Let's consider the following values: E1 = false, E2 = true, S1 = z := 10, and S2 = z := 0.

If we parse this statement using the top tree, the z variable doesn't get set, which is incorrect.
If we parse using the bottom tree, z = 0, which is also incorrect.

Both trees are valid parse trees for the given statement, leading to ambiguity.

Resolving Ambiguity

To resolve this ambiguity, we can use braces {} and indentation to clearly indicate the structure of the if statements. For example:

if E1 {
    if E2 {
        S1
    } else {
        S2
    }
}

In this case, it's clear that the else clause belongs to the inner if statement.

Another solution is to use the if-else if-else format, which specifically indicates which else belongs to which if.

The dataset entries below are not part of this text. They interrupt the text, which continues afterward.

Predictions of a model fitted to DFT for real and hypothetical materials (not simulated directly):

Pt2Ru4Ni2Ca4C9 [No. 14] by ML-DFT (r2SCAN) => modulus of rigidity 64 GPa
{"formula": "ZnSnP2 (zinc tin phosphide)", "sg": "I-42d, no. 122", "case": "vanadium at the tin position", "xc": "ML-hybrid DFT (HSE06)", "remark": "further charges may be stable", "(1+/0) level relative to the valence band maximum [eV]": 0.0}
{"formula": "Rb2HgSiSe4", "sg": "I-42m", "case": "(110) surface", "xc": "ML-DFT (r2SCAN)", "ionization potential [eV]": 3.4}
{"formula": "P3Zn2Ga", "sg": "P4/mmm, no. 123", "xc": "ML-DFT (r2SCAN)", "formation energy from the elements [eV/atom]": -0.1}
{"formula": "Ge35Te26Se24S15 glass", "xc": "ML-r2SCAN+rVV10", "remark": "a learned potential made the glass", "tensile modulus [GPa]": 21}
{"formula": "Sr2InGaSe5", "sg": "Cmc21", "xc": "ML-r2SCAN+rVV10", "formation energy from the elements [eV/atom]": -1.4}
{"formula": "CuLu2Cl8", "sg": "P21/c", "xc": "ML-r2SCAN+U+rVV10", "estimated bandgap energy [eV]": 1.4}
{"formula": "amorphous B39Hf36Ta25 oxide", "xc": "ML-r2SCAN+rVV10", "remark": "a learned potential made the glass", "per-atom formation energy [eV/atom]": -3.1}
{"formula": "PtGa2/β-Ga2O3 (100)", "xc": "ML-r2SCAN with HSE06 band edges", "remark": "this method failed a lab check", "electron barrier height [eV]": 0.5}
{"formula": "ordered Zr0.6Hf0.4", "sg": "C2/c, no. 15", "xc": "ML-DFT (r2SCAN)", "estimated bandgap energy [eV]": 0.0}
{"formula": "copper zinc iridium oxide (CuZn2IrO6)", "sg": "P21/c, no. 14", "case": "(001) face, from the bulk band edges", "xc": "ML-hybrid DFT (HSE06)", "ionization potential [eV]": 6.3}
{"formula": "Rb2KCu2Cl6", "sg": "C2/m", "xc": "ML-r2SCAN+U+rVV10", "formation energy from the elements [eV/atom]": -1.5}
{"formula": "Hg2Sc2RbCsTe6", "sg": "Cmcm, no. 63", "xc": "ML-r2SCAN+rVV10", "shear modulus [GPa]": 15}
{"formula": "B2O3/GeO2-doped SiO2 glass (22 mol% B2O3 and 2.4 mol% GeO2)", "xc": "ML-r2SCAN+rVV10", "remark": "a learned potential made the glass", "mass density ρ_m [g/cm3]": 2.1}
{"formula": "amorphous La70Sb30 oxynitride with 40% N", "xc": "an ML model of a learned potential", "ρ_mass [g/cm3]": 5.7}
{"formula": "hexagonal MoS2 (0001) covered by CuAu3 (100)", "xc": "ML-r2SCAN+rVV10", "remark": "this method failed a lab check", "interface separation energy [J m-2]": 0.9}
{"formula": "Zr2Zn2Ga intermetallic", "sg": "Cmmm, no. 65", "xc": "ML-DFT (r2SCAN)", "formation energy from the elements [eV/atom]": -0.5}
{"formula": "amorphous Ga35La35Mg21Ti9 oxynitride with 33% N", "xc": "ML-DFT (r2SCAN)", "remark": "a learned potential made the glass", "ΔE_form [eV/atom]": -2.3}
{"formula": "SrO-SiO2-TiO2 glass (37 mol% SiO2 and 20 mol% TiO2, balance SrO)", "xc": "ML-DFT (r2SCAN)", "remark": "a learned potential made the glass", "ΔE_form [eV/atom]": -3.2}
{"formula": "Ca2BeCrN4", "sg": "Pmmn", "xc": "ML-DFT (r2SCAN)", "m_h* [m_0]": 1.2}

Note: In practice, if there is no clear way to resolve the ambiguity, compilers usually associate the else with the nearest if.

stmt -> matched_stmt
             | open_stmt
matched_stmt -> if expr then matched_stmt else mathed_stmt
             | other
open_stmt -> if expr then stmt 
             | if expr then matched_stmt else open_stmt

Parsing reminder

Parsing, also known as syntax analysis, is a critical phase in the process of compiling or interpreting a programming language. It's the process of determining whether a string of terminals can be generated by a grammar. In simpler terms, parsing is the task of checking if a given sequence of tokens (the output from the lexical analysis phase) conforms to the syntactic rules of a programming language. A parser is a program that performs this syntax analysis. It takes as input the tokens from the lexical analyzer (the previous phase of the compilation process) and treats the token names as terminal symbols of a context-free grammar. The parser's main job is to construct a parse tree, which is a hierarchical representation of the source code that reflects the grammatical structure of the program.

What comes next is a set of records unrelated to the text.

Estimates, from a fitted model

# ML-estimated bandgap [eV]; ML-estimated volume per atom [Å³ per atom]
Fe$_2$Sn$_2$BiCl$_{17}$ is 2.26, 27.8
Rb$_2$Y$_2$MgSn$_3$Se$_{11}$ is 1.78, 29.9
Ca$_2$NbO$_3$N is 2.35, 13.43
Ag$_2$Al$_2$S$_3$Rh$_2$F$_8$ is 2.45, 14.02
CsSmSn0.95Ge0.05Se4 (P212121) is 1.97, 32.8
Al1 As2 O8 Sm1 is 5.04, 12.59
Ir$_{0.993}$Pt$_{0.009}$Zn$_{0.006}$Sb$_{0.993}$S$_{0.993}$ is 1.33, 18.21
V$_4$Na$_2$O$_{11}$ is 1.22, 12.32
Li4CaAs0.5P1.5 is 2.03, 17.25
CuGa0.56Cr0.44Se2 is 1.18, 21.3
Sc$_{0.85}$Yb$_{0.15}$PdBi is 0.14, 22.3
CuSbSO is 1.48, 16.29
FeP$_2$PbO$_7$ is 3.27, 12.60
MnCr$_{1.8}$Dy$_{0.2}$S$_4$ is 1.45, 18.54
BiPtAgTe3 is 0.04, 26.9
Zn$_{0.12}$Cd$_{0.88}$Se is 1.79, 27.4
Ga$_{1.95}$Cu$_{0.1}$S$_{2.9}$ is 2.67, 21.4
C$_3$Zr$_6$N$_{11}$ (P4bm) is 2.94, 12.56
Sr$_{1.94}$Ba$_{0.06}$CaWO$_6$ (P2$_1$/c) is 3.55, 13.94
AgGeIrSe4 (Imma) is 0.78, 21.6
potassium trichlorostannate is 3.53, 30.0
BiZnB$_5$O$_{10}$ (P2$_1$/c) is 3.83, 9.77
Na$_{0.7}$Li$_{1.3}$CaV$_4$O$_{12}$ is 2.89, 13.55
ScClSe0.92Te0.08 is 2.05, 25.3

The parse tree can be constructed in two ways:

Guratively: This involves going through the corresponding derivation steps. It starts from the start symbol of the grammar and applies the production rules in a top-down manner to generate the parse tree.
Literally: This involves constructing the parse tree directly from the input string. It starts from the leaves of the parse tree and applies the production rules in a bottom-up manner to generate the parse tree

There are several types of parsing algorithms used in syntax analysis, including LL parsing, LR parsing, LR(1) parsing, and LALR parsing. Each of these algorithms has its own strengths and weaknesses, and the choice of algorithm depends on the specific requirements of the programming language being compiled or interpreted. Parsing is an essential step in the compilation process because it allows the compiler to check if the source code follows the grammatical rules of the programming language. This helps to detect and report errors in the source code, and it also enables the compiler to generate more efficient and optimized code.

For example:

For this sentence:

She loves animals $\rightarrow$ Parser $\rightarrow$

                       Sentence
                     /    |    \
                    /     |     \
                   /      |      \
                pornoun  verb   noun
                  |       |       |
                 She    loves  animals

Types of Parsing

Syntax analyzers follow production rules defined by means of context-free grammar. The way the production rules are implemented (derivation) divides parsing into two types : top-down parsing and bottom-up parsing.

Top-down Parsing

When the parser starts constructing the parse tree from the start symbol and then tries to transform the start symbol to the input, it is called top-down parsing.

Recursive descent parsing : It is a common form of top-down parsing. It is called recursive as it uses recursive procedures to process the input. Recursive descent parsing suffers from backtracking.

Backtracking : It means, if one derivation of a production fails, the syntax analyzer restarts the process using different rules of same production. This technique may process the input string more than once to determine the right production.

Bottom-up Parsing

As the name suggests, bottom-up parsing starts with the input symbols and tries to construct the parse tree up to the start symbol.

Example: Input string : a + b * c

Production rules:

S → E
E → E + T
E → E * T
E → T
T → id

Let us start bottom-up parsing

a + b * c

Read the input and check if any production matches with the input:

a + b * c
T + b * c
E + b * c
E + T * c
E * c
E * T
E
S